SPLASH is run by the Southern Peninsula Community Support and Information Centre (SPCSIC) collaborating with Shire Youth Services, Salvocare and Bolton Clarke outreach nurses. It’s the first time they’ve run an outreach program in the area despite years of high rates of homelessness and the area being well recorded as very high level of disadvantage for many many years. SPLASH emerged from the work undertaken by SPCSIC to help coordinate local agencies so they were more collaborative, rather than working in isolated silos. Through this work they realised they could work together, create a new outreach program and start to address the ongoing and unresolved issues.

I asked Mark if this was really the first time this outreach was happening here despite years of entrenched homelessness, and he said yes. I asked if it was working to connect people to support and he said, absolutely. So I asked if it was possible to change the game in this area, ie change levels of disadvantage, and he said – yes!

Perhaps it’s complacency, perhaps its being unaware…. When people’s lives are not directly affected or they can’t see it, issues of inequality, which mean some people live tragically impoverished lives, are not on their radar. Yet while the people have complex lives, the solution is not that hard. Be kind, ask what they want and work with them. Don’t judge them, pity them or control them. As Mark said, it is a matter of changing the culture and levels of expectation and they can only do that if they are empowered and recognised in their work, which is what philanthropic support is all about.

One woman, very skinny, looking much older than she was, was talking to a man, then walked off in a determined way, to come back in a few minutes pulling a little shopping trolley with clothes hanging off it. Mark and I watched as she held up clothes to his frame. They tried a few and he took some in a roll and gave her a big hug. Mark said, that was priceless – this guy was so isolated, he never talked to anyone, let alone made contact. Mark was visibly moved by the interaction that was entirely spontaneous, but only possible because of the coordinating of the outreach program. Apparently the woman loves clothes and collects them from cast offs, even though she only has a little tent. She wants to get into fashion…
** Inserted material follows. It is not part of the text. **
Simulation summary

DFT-r2SCAN run on amorphous phase of InGaZnO₄ (3 K/ps quench), Ga atom (bonded to 5 O; 4.00 Å from the defect) at interstitial H (charge -1; as a hydroxyl; nearest metals Ga at 2.4 Å, Ga at 2.4 Å, In at 2.6 Å, In at 2.7 Å and In at 2.9 Å) (remark: not checked against measurements; a learned potential made the glass; metals trap two of the electrons, and in HSE06 such forms are almost never as stable as charge +1; without the cell's charged background, about 0.2 eV higher per unit of positive charge; with the core hole its sign may differ) finished: Ga 1s binding energy shift in the initial-state approximation, relative to the Ga mean in the pristine film = 0.00 eV, defect-induced initial-state shift in the Ga 1s binding energy of the same atom = 0.05 eV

Another woman went through the toiletries bags kindly donated – she was only young, maybe in her 20s…we asked if she wanted something in particular – incontinence pads she said…but then hurried off to her car which was where she lived. We didn’t ask more, but couldn’t help wondering – what story lay within.

Another woman, clean and tidy after her shower,  quietly took one of the toiletries bags. She thanked us with nervousness, eyes barely up, but smiled hugely when we said how lovely she looked. With her clothes in a plastic bag, in thongs, she walked off…to where, we didn’t know.

We’re thrilled to have financial supporters coming on board with MPF to get behind this program, which is part of our work to support people experiencing homelessness and the agencies they connect with.